How would I go about creating a Wiki Parser?

We use a custom wiki format, namely Tiki, and I was hoping to get some guidance on how best to creating a Wiki Parser for it. The Serializer part seems pretty straight forward (based on to_markdown.js) but the Parser part (from_markdown.js) has me thinking.

Should I:

1.) Use some existing wiki -> html parser and then convert that to a pm.doc using Schema.parseDOM() ? This seems to be the easier way

2.) Create my own parser? - Not sure where to start here, I would probably need a tokenizer library but Markitdown does not seem to accept custom blocks other than https://github.com/markdown-it/markdown-it-container . If there was some example of custom markdown to prosemirror that would help a lot :slight_smile:

Perhaps I have to extend markitdown with plugins for my own syntax?

Thank you, Andre

If you have a parser that outputs some kind of token stream or AST, it’s probably not too hard to use that to emit a ProseMirror document. But failing that, yes, going through HTML might be the most effective approach (writing a parser from scratch, for wiki-style of languages, tends to be a lot of work, since they tend to have messy and informal grammars).

1 Like

I just wrote an answer in another thread.

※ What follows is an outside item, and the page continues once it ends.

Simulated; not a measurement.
{"formula": "Co2B", "space_group": "I4/mcm", "property": "relaxed structure and ground state", "method": {"name": "rVV10", "program": "VASP 6.6.1", "in_general": "The crystal is relaxed with density functional theory in VASP, a plane-wave PAW code, using rVV10, a nonlocal van der Waals functional, with spin. DFT starts from a learned potential's guess (PET-MAD or PET-OMat) where that lies near the starting structure, and from the starting structure too where the guess goes far. A few collinear magnetic orders are tried wherever a moment survives, and the relaxation keeps the starting symmetry unless such an order lowers it. All this is at 0 K, for perfectly ordered crystals, without zero-point energy, spin–orbit coupling or a Hubbard U. VASP gives the energies, forces and stresses, and our own optimiser moves the atoms and the cell, with the stress corrected for the finite cutoff.", "caveats": ["This functional's exchange is a GGA's, which makes a magnetic insulator's gap far too narrow, or closes it. In our test rev-vdW-DF2 gave NiCl₂ 1.0 eV, where HSE06 gave 4.2."]}, "notes": ["This functional's exchange is a GGA's, which makes a magnetic insulator's gap far too narrow, or closes it. In our test rev-vdW-DF2 gave NiCl₂ 1.0 eV, where HSE06 gave 4.2."], "values": {"volume_Å3_per_atom": 8.79, "density_g_per_cm3": 8.1, "formation_energy_eV_per_atom": -0.197, "band_gap_eV": 0.0, "magnetic_order": "ferromagnetic", "net_spin_moment_μB_per_formula_unit": 1.99, "largest_atomic_spin_moment_μB": 1.04}, "structure": {"cell": {"a": 4.968, "c": 4.272}, "sites": [["Co", "8h", 0.1681, 0.6681, 0], ["B", "4a", 0, 0, 0.25]], "relaxed_in": "rVV10", "starting_structure": "a measured one from the Crystallography Open Database", "before_relaxation": {"space_group": "I4/mcm", "cell": {"a": 5.016, "c": 4.22}, "sites": [["Co", "8h", 0.1663, 0.6663, 0], ["B", "4a", 0, 0, 0.25]]}}, "measured": ["Measured at an unlisted temperature: a = 5.016 Å and c = 4.220 Å (Anisotropy in single-crystal refractory compounds, Proceedings of an international symposium 1, 3, 1968; COD 1511063). The relaxed volume is 0.7% smaller. In the measured cell, the relaxed fractional coordinates put every atom within 0.02 Å of its measured place."], "notes_on_the_results": {"notes": ["Relaxed Co₂B: space group I4/mcm, 6 atoms in the primitive cell, 8.79 Å³ per atom, 8.10 g/cm³", "Neighbours: Co has 4 B at 2.13 Å and 11 Co at 2.36 to 2.71 Å. B has 8 Co at 2.13 Å and 2 B at 2.14 Å.", "Formation energy: −0.197 eV per atom, from ferromagnetic hcp Co (space group P6_3/mmc) and α-rhombohedral B (space group R-3m).", "Magnetism: ferromagnetic, with a net moment of 1.99 μB per formula unit (μ₀M = 0.880 T). The moments within atomic spheres, whose radii are about 0.4 of each atom's shortest bond and so grow with it, are Co 1.04, B −0.05 μB.", "This is the lowest state found from ten collinear starts. On the structure relaxed from parallel spins, rougher runs with fewer k-points give the states these energies in meV per Co, by the share of Co–Co pairs that are opposed: parallel, 0; none at 2.36 Å, half at 2.43 Å and half at 2.61 Å, +37; none at 2.36 Å, half at 2.43 Å and none at 2.61 Å (0.8 μB on Co), +43; none at 2.36 Å, none at 2.43 Å and all at 2.61 Å (0.7 μB on Co), +51; all at 2.36 Å, none at 2.43 Å and half at 2.61 Å (0.7 μB on Co), +63. With each relaxed and with the full k-points, the best other state lies 29 meV per Co higher. The list leaves out further states, from +63 up.", "Band gap (rVV10): none, so it is a metal. The density of states at the Fermi level, averaged over about 0.1 eV, is 1.01 per eV per atom. Its spin polarisation is 47%, in favour of the minority spin."]}, "run_times": {"this_calculation": ["VASP, rVV10 single point, 13 runs: from 31 s (6 atoms, 8×8×8 k-mesh, light settings) to 48 min (12 atoms, 256 k-points, spin-polarised, light settings) on 16 vCPUs, summing to 73 min.", "VASP, rVV10 single point (24 atoms, 128 k-points, spin-polarised, light settings): 3.3 min on 32 vCPUs (AMD EPYC).", "The learned potential PET-OMat, finite-difference Hessian to precondition DFT's relaxation, 4 runs: from 9 s (6 atoms) to 9 s (12 atoms) on 4 vCPUs (AMD EPYC), summing to 36 s.", "VASP, rVV10 relaxation, 5 runs (spin-polarised): from 1.8 min (6 atoms, 7×7×7 k-mesh, 3 steps) to 10 min (12 atoms, 180 k-points, 4 steps) on 16 vCPUs, summing to 33 min.", "VASP, rVV10 single point with band energies (6 atoms, 864 k-points, bands at 216 k-points, spin-polarised): 2.4 min on 16 vCPUs (AMD EPYC).", "Together these used 31 vCPU-hours."]}}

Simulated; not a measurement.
{"formula": "CdZnTe2", "space_group": "P3m1", "property": "point defect", "of": {"defect": "Te on Zn's site"}, "method": {"name": "DD-RSH-CAM supercell at one k-point, with the atoms held where r²SCAN+rVV10 left them after a search in PBEsol, and corrected for its size", "program": "VASP 6.6.1, with our DFT code for the band gap and the permittivities, and pydefect 0.10.1 for the correction"}, "notes": ["Charges from +4 to −2 were calculated, in a supercell of 48 atoms whose images lie 11.5 Å apart. There, at one mean-value k-point, away from Γ, VASP relaxed 30 defect structures with PBEsol, and then, with r²SCAN+rVV10, the best at each charge that the defect held. A relaxation stops, often at its first step in the second functional, once it is predicted to gain under 4 meV more in the first or 8 meV in the second, and that gain is counted. One that runs out of steps may have up to 50 meV left. The size correction (after Kumagai and Oba) uses a static permittivity of 10.1 to 10.5 by axis.", "Only the nearest neighbours are listed, so longer bonds may be left out.", "The remaining notes are on the crystal's structure and ground state.", "The gap in r²SCAN+rVV10 is typically 20 to 30% too narrow, by our tests.", "With spin–orbit coupling a gap in r²SCAN+rVV10 is usually too narrow, so it needn't be nearer the real one than the gap without."], "caution": "Some of these results are doubtful; see the notes after them.", "values": {"host_band_gap_eV": 2.14, "stable_charges": [2, 1, 0, -2], "transition_levels": [{"charges": "+2/+1", "above_valence_band_eV": 0.07, "below_conduction_band_eV": 2.07}, {"charges": "+1/0", "above_valence_band_eV": 0.41, "below_conduction_band_eV": 1.73}, {"charges": "0/-2", "above_valence_band_eV": 1.37, "below_conduction_band_eV": 0.76}]}, "structure": {"cell": {"a": 4.434, "c": 7.355}, "sites": [["Cd", "1a", 0, 0, 0], ["Zn", "1b", "1/3", "2/3", 0.4924], ["Te", "1a", 0, 0, 0.3819], ["Te", "1b", "1/3", "2/3", 0.8508]], "relaxed_in": "r²SCAN+rVV10", "starting_structure": "a calculated one from the Alexandria database"}, "ground_state": {"method": "r²SCAN+rVV10", "program": "our DFT code", "energy_above_hull_meV_per_atom": 25, "magnetic_order": "none"}, "notes_on_the_results": {"notes": ["VASP then ran DD-RSH-CAM on five of the defect's structures and on the perfect cell, with the atoms held. Those are the states that were stable in r²SCAN or might become so, and the hybrid hasn't tested any other charge. The valence-band top is the perfect cell's highest level, moved by r²SCAN's step from its k-point to the true top, and the gap of 2.1 eV is DD-RSH-CAM's by our DFT code. These values leave out spin–orbit coupling, which narrows the ground state's gap by 0.27 eV. DD-RSH-CAM's share of exact exchange falls from 100% at short range to 13% at long range, which is the inverse of the crystal's electronic permittivity, and is half way between at 0.4 Å.", "As the Fermi level rises through the gap, the defect's charge goes from +2 to +1, then 0, then −2. (+2/+1) lies 0.07 eV above the valence-band top and 2.07 eV below the conduction-band bottom. (+1/0) lies 0.41 eV above the valence-band top and 1.73 eV below the conduction-band bottom. (0/−2) lies 1.37 eV above the valence-band top and 0.76 eV below the conduction-band bottom. It takes more than one electron at once (negative U), and there the charge −1 lies 0.11 eV higher.", "Counting from the valence-band top, the study from r²SCAN+rVV10's energies, in HSE06's gap of 1.7 eV, has (+1/0) at 0.21 eV; (0/−2) at 1.14 eV. That puts (+1/0) 1.47 eV and (0/−2) 0.55 eV below HSE06's conduction-band bottom.", "At a charge of +2, it has 4 Te at 2.86 to 3.03 Å, where Zn had 4 Te at 2.64 to 2.69 Å. At a charge of +1, with one unpaired electron and 87% of the atoms' spin on two Te, it has 4 Te at 2.86 to 3.41 Å, where Zn had 4 Te at 2.64 to 2.69 Å, and lies 0.6 Å off the site. At a charge of 0, it has 3 Te at 2.86 to 2.97 Å, where Zn had 4 Te at 2.64 to 2.69 Å (of which 1 Te is now 3.78 Å away), and lies 1.0 Å off the site. At a charge of −2, it has 1 Zn at 2.83 Å, 2 Te at 2.88 to 3.13 Å and 1 Cd at 2.90 Å, where Zn had 4 Te at 2.64 to 2.69 Å (of which 2 Te are now 3.78 to 3.90 Å away), and lies 1.8 Å off the site, and one Te atom has moved 1.4 Å away from the defect's site.", "That near the valence-band top, and at so high a charge, (+2/+1) may not lie in the gap at all, given the error of the correction for the cell's size.", "The remaining notes are on the crystal's structure and ground state.", "Another structure of this formula, one from the Materials Project in space group I-42d, lies 22 meV per atom below the crystal."], "on_the_method": {"known_error": "This sort of defect wasn't checked systematically, but donors' levels deeper than 0.1 eV were 0.4 eV from measured ones on average, and anion vacancies' 0.2 eV."}}, "run_times": {"this_property": ["Our DFT code, r²SCAN DFPT permittivity and Born charges with their ground state (4 atoms, 240 k-points, 756-point k-mesh for the density and further k-points of its own for the field's response): 84 s on 4 vCPUs (AMD EPYC).", "Our DFT code, RPA@r²SCAN dielectric matrix at one q-point with its ground state (4 atoms, 9 k-points, 1,124 empty bands, 150 eV screening cutoff): 25 s on 16 vCPUs (AMD EPYC).", "Our DFT code, DD-RSH-CAM single point (4 atoms, 144 k-points): 32 s on 16 vCPUs (AMD EPYC).", "Our DFT code, r²SCAN single point, 2 runs (4 atoms): 3 s (75 k-points) and 6 s (375 k-points) on 4 vCPUs (AMD EPYC).", "Our DFT code, r²SCAN single point with band energies, 2 runs (4 atoms, 75 k-points): 4 s (bands at 7 k-points) and 7 s (bands at 68 k-points) on 4 vCPUs (AMD EPYC).", "Our DFT code, HSE06 single point (4 atoms, 144 k-points): 20 s on 16 vCPUs (AMD EPYC).", "Our DFT code, r²SCAN single point with band energies (4 atoms, 196 k-points, bands at 4 k-points): 6 s on 4 vCPUs (AMD EPYC).", "Our DFT code, r²SCAN DFPT Γ-point phonons, permittivity and Born charges with their ground state (4 atoms, 240 k-points, 756-point k-mesh for the density and further k-points of its own for the field's response): 38 s on 16 vCPUs (AMD EPYC).", "pydefect, finite-size charge corrections, 31 runs: 2 to 3 s each on 4 vCPUs (AMD EPYC), summing to 68 s.", "Its runs, timed or not, include those on the perfect crystal, and the semilocal search for the defect's structures."]}}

Short version: Going through HTML worked well for me when converting DokuWiki and Confluence content, which was exported as a static website.

Thanks, I ended up using Markdown-it with the zero default and with my own custom markdown-it plugin’s for the WikiCode

const md = markdownit('zero', {
    html: false,
  })
  .enable(['blockquote', 'link', 'list'])
  .use(heading)
  .use(link)
  .use(autolink)
  .use(emphasis)
  .use(strong);

I’ll post my code when I’m done but right now I’m able to switch between CodeMirror and ProseMirror and the code converts seamlessly.